Sunday, 27 January 2008

Pony Mad & Precocious

We have been talking about the ages of pony book authors in a couple of threads on the ponymadbooklovers forum and what really struck me is that there seems to be a trend amongst the writers of these books to start very young. Some of the authors who wrote their first pony book when only teenagers include:

K. M .Peyton - 15 when she wrote Sabre The Horse From the Sea (under the name of Kathleen Herald) and still a teenager when she penned her second novel The Mandrake.

Moyra Charlton - amazingly only around 11 or 12 when she wrote her first book Tally Ho.

Primrose Cumming - a teenager when she wrote Doney

Sheila Chapman - wrote all of her four books when very young.

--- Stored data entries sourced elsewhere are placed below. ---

At the r2SCAN meta-GGA level, Sr on a lattice site (Sr_Si) in diamond cubic silicon shows a d_min(Sr–Si), q = +2 of 2.81 Å, a distance of the Sr atom from the lattice site, charge +2 of 1.18 Å, a d_min(Sr–Si), q = +1 of 2.81 Å, a distance of the Sr atom from the lattice site, charge +1 of 1.19 Å, a d_min(Sr–Si), q = 0 of 2.83 Å and a distance of the Sr atom from the lattice site, charge 0 of 1.20 Å.
According to r2SCAN meta-GGA, Sr substituting for C (Sr_C) in 4H-silicon carbide (site 2a, first coordination shell 4 × Si, average site–Si distance 1.89 Å) has a d_min(Sr–Si), q = +1 of 2.52 Å, a distance of the Sr atom from the lattice site, charge +1 of 0.89 Å, a d_min(Sr–C), q = -1 of 2.52 Å and a distance of the Sr atom from the lattice site, charge -1 of 0.88 Å.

Computed values

ordered GeS₀.₂₅Se₀.₅Te₀.₂₅ (space group Pm), under biaxial strain of -1% in the (001) plane
functional: rev-vdW-DF2
calculated VBM–CBM gap: 0.5 eV

AlCsSeTe (space group Fmmm)
functional: PBE
formation enthalpy: -0.9 eV/atom

NiPd₃Co₃Fe₇ (space group P4mm), under biaxial strain of +1.2% in the (001) plane
functional: MACE-MPA-0 (machine-learned potential)
energy relative to the unstrained structure: 1.024 meV/atom
direction-averaged in-plane stress σip (positive for tension): 1.083 GPa

Ni₂₀Nb₃C₆ (space group Fm3̄m)
functional: PBE
average volume per atom: 10 Å3/atom

VKF₅ (space group Pmc2₁)
functional: PBE+U
maximum local spin moment: 0.990 Bohr magnetons

ZnMg₅O₆ (space group P2/m), -1.2% uniaxial strain parallel to [001]
functional: PBE
unit-cell edge length a: 5.230 Å
length of lattice vector b: 3.022 Å
unit-cell parameter c: 7.292 Å
crystallographic density Dx: 4.075 g/cm3
average nearest-neighbor distance: 2.115 Å
shortest Mg–neighbor distance in the first coordination shell: 2.106 Å

ordered Ta₀.₅Nb₀.₅P (space group P6̄m2), under biaxial strain of +2.25% in the (0001) plane
functional: LDA
avg. Fermi velocity vF: 3.464 10⁵ m/s

Al₂AsPO₈ (space group P222), under biaxial strain of -0.8% in the (100) plane
functional: PBE+D3(BJ)
average volume per atom: 14 Å3/atom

Simulation summary

compound; space group; case; experiment; functional; result
GeCF8; F-43m; -; -; HSE06; theoretical smallest direct band-gap energy E_g,dir 8.52 eV
NbCu3S4; P-42m; -; -; PBE; net magnetic moment μ 0.00 μ_B/atom
CuOHF; Pna2_1; -; -; PBE0; PBE0 band gap 4.47 eV
Be2CaN2; I4/mcm; -; -; r2SCANh; formation energy -1.28 eV/atom
Sb2O5; C2/c; -; -; r2SCAN+rVV10; "G-modulus 91 GPa; Young's modulus E 229 GPa"
MnNiSe2; P-3m1; -; -; HSE06; theoretical smallest direct band-gap energy E_g,dir 1.69 eV
FrIF; R-3m; -; -; HSE06; theoretical smallest direct band-gap energy E_g,dir 3.25 eV
ZnGeO3; Aem2; -; -; r²SCAN; "crystal density 4.14 g/cm3; decomposition energy ΔE_d (compound minus competing phases) 77 meV atom⁻¹; E_coh per atom 4.47 eV/atom"
AlCo4Sc3; I4/mmm; -; -; r²SCAN; "relative volume expansion due to spin polarization 3.40 %; magnetic deformation Σ_M 0.92 %"
NaFe3O5; P21; -; -; PBE; volume per atom 14.6 Å^3/atom
CoNaK2Cl6; I4/m; -; -; r2SCAN+rVV10; "crystal density 2.65 g/cm3; decomposition energy ΔE_d (compound minus competing phases) 22 meV atom⁻¹; E_coh per atom 3.30 eV/atom"
KY2CuS4; Cmcm; -; -; r²SCAN; formation energy -1.93 eV/atom
MnCuLiSe2; I-4; -; -; r²SCAN; "crystal density 4.65 g/cm3; decomposition energy ΔE_d (compound minus competing phases) 43 meV atom⁻¹; E_coh per atom 3.56 eV/atom"
SnHf2Se5; Pmmn; -; -; r2SCAN+rVV10; theoretical band gap 1.30 eV
rock-salt YS; Fm-3m; -; -; r²SCAN; formation energy -2.26 eV/atom
MgNiMn2F8; P2; -; -; PBE; "crystal density 3.89 g/cm3; decomposition energy ΔE_d (compound minus competing phases) 46 meV atom⁻¹; E_coh per atom 4.41 eV/atom"
PbCs2O3; Cmcm; -; -; r²SCAN; ε_elec from r2SCAN 3.70
Hg4SF2; Pnn2; -; -; r2SCAN+D4; net magnetic moment μ 0.00 μ_B/atom
Bi2O3; R-3c; no spin; Bi2O3 (P-421c): volume = 16.88 Å³/atom (diffraction); r²SCAN; volume per atom 16.2 Å^3/atom
TiCrN2; Imm2; -; -; PBE; volume per atom 8.8 Å^3/atom
ScInSe2; R-3m; -; -; r²SCAN; net magnetic moment μ 0.00 μ_B/atom
CsCuCd2Se3; Ama2; -; -; a learned potential, on a structure that the potential relaxed and DFT didn't; "MLIP-relaxed volume (no DFT relaxation) 27.69 Å^3/atom; energy of formation ΔE_f from a machine-learned interatomic potential at the geometry optimized with that potential rather than DFT -0.782 eV/atom; MLP-predicted formation energy with respect to competing phases for a structure relaxed by the MLP only, without DFT 49 meV atom⁻¹"
Au3K2RbAs2; R-3m; -; -; r2SCAN+rVV10; compression modulus 29 GPa
thortveitite-type Mg2As2O7; C2/m; -; density = 4.004 g/cm³ (thortveitite type, X-ray density); HSE06; "theoretical smallest direct band-gap energy E_g,dir 5.58 eV; crystal density 3.96 g/cm3; decomposition energy ΔE_d (compound minus competing phases) -4 meV atom⁻¹"
NbUO4Cl2; P2_1/m; -; -; r2SCAN+rVV10; "maximum on-site magnetic moment 0.84 μB; saturation magnetic polarisation J_s 0.00 T; FM stabilisation energy against the most favourable competing order -1 meV per magnetic atom"
Y3ScO6; R-3; -; -; r2SCANh; net magnetic moment μ 0.00 μ_B/atom
RbSbBr6; R-3; -; -; r2SCAN+rVV10; volume per atom 32.5 Å^3/atom
Ni7O8; Fm-3m; -; -; r2SCAN+U+rVV10; formation energy -1.16 eV/atom
CrO2F2; Fdd2; compare: mixture; -; PBEsol against the same mixture; PBEsol decomposition energy ΔE_decomp (compound minus competing-phase mixture) -151 meV atom⁻¹
BiAgK2; Cmcm; -; -; DD-r2SCANH with spin-orbit coupling; energy by which the lowest direct gap exceeds the band gap with the DD-r2SCANH functional 0.17 eV
Ni3K2S4; Fddd; -; -; HSE06; theoretical band gap 2.17 eV
SnBaAs; P4/nmm; -; -; r²SCAN; net magnetic moment μ 0.00 μ_B/atom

crystal	symmetry	case	method	remark	ε(0)	measured
smithsonite (ZnCO3)	R-3c	at 20 GPa	DFT (PBEsol)	-	9	ZnCO3 (smithsonite, R-3c) at ambient pressure: static permittivity = 9.5
K2ClBr	R-3m	-2% biaxial strain in the (0001) plane	DFT (PBEsol)	-	5	-
InPS4	I-4	+2% biaxial strain in the (001) plane	DFT (PBE)	-	9	-
Ga6 N5 P1	P31m	+1.5% biaxial strain parallel to (0001), zero out-of-plane strain	DFT (PBEsol)	doubtful	13	-
β-silicon nitride	P6₃/m	-	DFT (PBE)	-	8	static permittivity = 7.9 (ceramic, hot-pressed, at 10 GHz)
Janus SnSSe	P3m1	(0001)-plane biaxial strain: +2.4%	PBE+D3(BJ)	doubtful	21	-
ordered Ga₀.₂₅Al₀.₇₅N	P4̄m2	under an applied pressure of 15 GPa	DFT (PBEsol)	-	8	-
2H-tin(IV) sulfide	-	-1.2% uniaxial strain parallel to [11̄00]	PBE+D3(BJ)	-	15	unstrained SnS2 (P-3m1): static permittivity = 17.8 (in the basal plane, infrared reflectivity)
barium aluminum tantalate (Ba₂AlTaO₆)	P4/mmm	-	DFT (PBE)	-	54	-
Hf1 S3 Se1 Zr1	P3m1	-	PBE+D3(BJ)	doubtful	40	-
Ca1 Cd1 S3 Zn1	P3m1	(0001)-plane biaxial strain: +1%	DFT (PBE)	-	10	-
Mg2ZnCl6	C2/m	+1% biaxial strain in the (100) plane	PBE+D3(BJ)	-	6	-
2H delafossite cuprous aluminate	-	(0001)-plane biaxial strain: -1.2%	DFT (PBEsol)	-	10	unstrained CuAlO2 (R-3m): static permittivity = 5.5 (single crystal, along c, polarized infrared reflectance)
WMoSe4	P-6m2	-1% biaxial strain in the (0001) plane	PBE+D3(BJ)	-	14	-
C5 Ge1	P3m1	-	DFT (PBEsol)	-	8	-
CdS	P63mc	-	DFT (PBEsol)	doubtful	10	CdS (hexagonal, P63mc): static permittivity = 10 (at 1 MHz)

{"compound": "CrPS4", "space_group": "C2/m", "method": "r2SCAN+rVV10", "spontaneous polarisation [μC/cm²]": 0.0}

DFT results

PET-MAD-S 1.6 (machine-learned potential) predicts that Ag2GeS2Te in Cmc21 has a V/N of 25.3 A^3/atom. r²SCAN+D3(BJ)-ATM gives trigonal Sn3GeS2Se6 in P3m1, trigonal (uniaxial [1-100] strain of +2.4%) a V/N of 25.1 A^3/atom. DFT (PBEsol) predicts that trigonal Cr6O in P-31m, trigonal has a V/N of 10.6 A^3/atom. DFT (r2SCAN) predicts that tetragonal ThNBr in P4/nmm, tetragonal (remark: doubtful: it relaxed to a cell whose proportions differ from the given one's by over 8%) has a V/N of 22.5 A^3/atom. DFT (PBEsol) gives orthorhombic IrAl5 in Pmmm, orthorhombic (+2.4% (010) biaxial strain) a V/N of 15.3 A^3/atom. MACE-MPA-0 (machine-learned potential) predicts that trigonal MoVRuC in P-3m1, trigonal has a V/N of 12.2 A^3/atom. PET-OMAD-S+D3(BJ) (machine-learned potential) gives tetragonal InGaAl2Sb4 in P-4m2, tetragonal (external pressure of 2 GPa) a V/N of 28.2 A^3/atom. DFT (PBEsol) gives cubic Ba2TiSnO6 in Fm-3m, cubic a V/N of 13.3 A^3/atom. PET-MAD-S 1.6 (machine-learned potential) gives Cs2AcLaSe2S2 in P2/m a V/N of 35.3 A^3/atom. DFT (PBEsol) gives orthorhombic SrCaMg4Zn2Sn2 in Amm2, orthorhombic a V/N of 24.5 A^3/atom. DFT (PBEsol) predicts that Ti4CrC4 in I4/m has a V/N of 10.6 A^3/atom. BLYP gives AgPt5 in C2/m a V/N of 17.0 A^3/atom.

When KSr2SbO [#123] is calculated with DFT-LDA, the effective mass of electrons is 0.13 m0.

| Compound | Space group | System | lab value | Functional | Remark | Surface energy [J/m2] |
|---|---|---|---|---|---|---|
| BaLaGaO$_{4}$ | I4mm | (100) slab, 7.9-Å-thick slab | - | DFT (PBE) | - | 0.77 |
| GeSi$_{2}$N$_{4}$ | P2$_{1}$/m | (010) slab, 7.4-Å-thick slab | - | MACE-MPA-0 (machine-learned potential) | - | 2.29 |
| LaY | R3m | (11$\bar{2}$0) slab, 7.4-Å-thick slab | - | PET-OMAD-S (machine-learned potential) | - | 0.77 |
| rock-salt PbS | Fm-3m | (001) surface, 17.5 Å film | - | MACE-MPA-0 (machine-learned potential) | - | 0.16 |
| PdF2-type MgF$_{2}$ | - | (001) slab, 10.0-Å-thick slab | - | r2SCAN+D4 | doubtful: it includes the strain energy of another functional's geometry | 1.05 |
| Mo | - | (001) slab, 9.4-Å-thick slab | Mo (Im-3m): mean surface energy = 1.96 J/m² (solid at melting point) | r2SCAN+rVV10 | doubtful: it includes the strain energy of another functional's geometry | 3.81 |
| Ni | - | (001) slab, 6.9-Å-thick slab | Ni (Fm-3m): mean surface energy = 1.82 J/m² | CHGNet 0.3.0 (machine-learned potential) | - | 1.97 |
| WSiC$_{2}$ | P3m1 | (11$\bar{2}$0) slab, 4.6-Å-thick slab | - | DFT-LDA | doubtful: it includes the strain energy of another functional's geometry | 2.46 |
| In$_{3}$Al$_{2}$AsSb$_{4}$ | R3m | (11$\bar{2}$0) slab, 8.9-Å-thick slab | - | PBE+D3(BJ) | doubtful: it includes the strain energy of another functional's geometry | 0.53 |
| PdNiGeSi | P2$_{1}$/m | (010) slab, 3.4-Å-thick slab | - | r2SCAN meta-GGA | doubtful: it includes the strain energy of another functional's geometry | 1.20 |
| NaCl-type HfC | - | (001) slab, 9.3-Å-thick slab | HfC (phase not stated): mean surface energy = 2.13 J/m² (1723 K, multiphase equilibrium) | DFT-LDA | doubtful: it includes the strain energy of another functional's geometry | 2.15 |
| alpha-MgH2 | P42/mnm | (001) surface, 9.0 Å film | - | rev-vdW-DF2 | doubtful: it includes the strain energy of another functional's geometry | 0.81 |
| Ti$_{2}$VN$_{3}$ | I4/mmm | (001) slab, 18.8-Å-thick slab | - | r2SCAN+rVV10 | doubtful: it includes the strain energy of another functional's geometry | 1.49 |
| YRuBi | F-43m | (110) surface, 4.7 Å film | - | MACE-MPA-0 (machine-learned potential) | - | 0.68 |
| wurtzite GaP | P6$_{3}$mc | (10$\bar{1}$0) slab, 10.1-Å-thick slab | GaP (F-43m): surface energy = 1.5 J/m² (single crystal, (110) face, indentation bend fracture) | PET-OMAD-S (machine-learned potential) | - | 0.75 |
| BiPd | P63/mmc | (11-20) surface, 6.5 Å film | - | WC | doubtful: it includes the strain energy of another functional's geometry | 0.98 |
| AlScGaN$_{3}$ | I4mm | (110) slab, 6.5-Å-thick slab | - | DFT (PBEsol) | - | 1.08 |
| InGaNAs | P3m1 | (11$\bar{2}$0) slab, 3.7-Å-thick slab | - | r2SCAN meta-GGA | doubtful: it includes the strain energy of another functional's geometry | -0.08 |
| double perovskite Sr$_{2}$MgWO$_{6}$ | I4/m | (100) slab, 5.6-Å-thick slab | - | r2SCAN meta-GGA | - | 1.26 |
| BaAlSiH | P3m1 | (11-20) surface, 10.8 Å film | - | r2SCAN meta-GGA | doubtful: it includes the strain energy of another functional's geometry | 0.84 |
| SnPb2SeTe2 | P-3m1 | (11-20) surface, 8.9 Å film | - | r2SCAN meta-GGA | - | 0.26 |
| MnCoSi | Pnma | (100) slab, 5.6-Å-thick slab | - | BLYP | doubtful: it includes the strain energy of another functional's geometry | 1.82 |
| MgCdAsCl | P3m1 | (11$\bar{2}$0) slab, 4.4-Å-thick slab | - | PBEsol+D3 | doubtful: it includes the strain energy of another functional's geometry | 0.40 |
| Fe$_{2}$CoAg | Pmmm | (110) slab, 4.3-Å-thick slab | - | DFT (PBE) | - | 1.49 |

Gillian Baxter - a teenager when she penned what is probably still her best-loved book Jump For the Stars

Avrill Knott - wrote Pony of Gold when she was 15

The Pullein-Thompson sisters - teenagers when they collaborated on their first book Picotee

Granted, some of these early efforts did not scale the heights of timeless prose, however one or two were amazingly mature works. In particular, I would highlight K. M. Peyton's second novel The Mandrake: it is hard to reconcile the maturity and skill of this book with the actual age of its author.

It is difficult to come up with a reason for this precocity. One suggestion is that children matured more quickly then. But if we examine the ages of some of the non-pony female authors of the same period, such as Enid Blyton, E. M. Brent-Dyer, Noel Streatfield, Richmal Crompton and Lorna Hill, we find that all of these authors were in their 20s to 40s when they began writing novels. It does in fact seem a trend amongst horsy rather than general authors.

Does the responsibility of looking after a pony and the discipline of learning to ride make a child grow up more quickly? This however would not account for the early talents of K. M. Peyton who did not actually have a horse before she wrote her first books.

Did the horsy set move in more upper class circles in which some sort of 'old boy's network' would enable the young author to take a fast track into publishing. This could of course account for the P-T sisters who came from an extremely literary circle and whose acquaintances would of course have included publishers, but once again it would not account for others such as K. M. Peyton who came from ordinary working class backgrounds.

Perhaps there is some mysterious link between loving ponies and wanting to write about them. Do horses inspire a lyricism, a desire to share one's love of them with others via the written word? I'm sure I am not the only one who, as a teenager, wrote pony stories or even a book. (My own effort has (perhaps mercifully) been lost somewhere in the seemingly endless clutter of childhood detritus. But was I feeling the same urge to write as my authoress heroines?

It would be nice to come up with a theory to neatly explain the precocity (and if anyone has any suggestions please let me know!) However, whatever the reason, let us be grateful that our favourite authors did not consign their early works to a dusty attic along with their old dolls and teddies, but allowed the rest of us to share their youthful writings.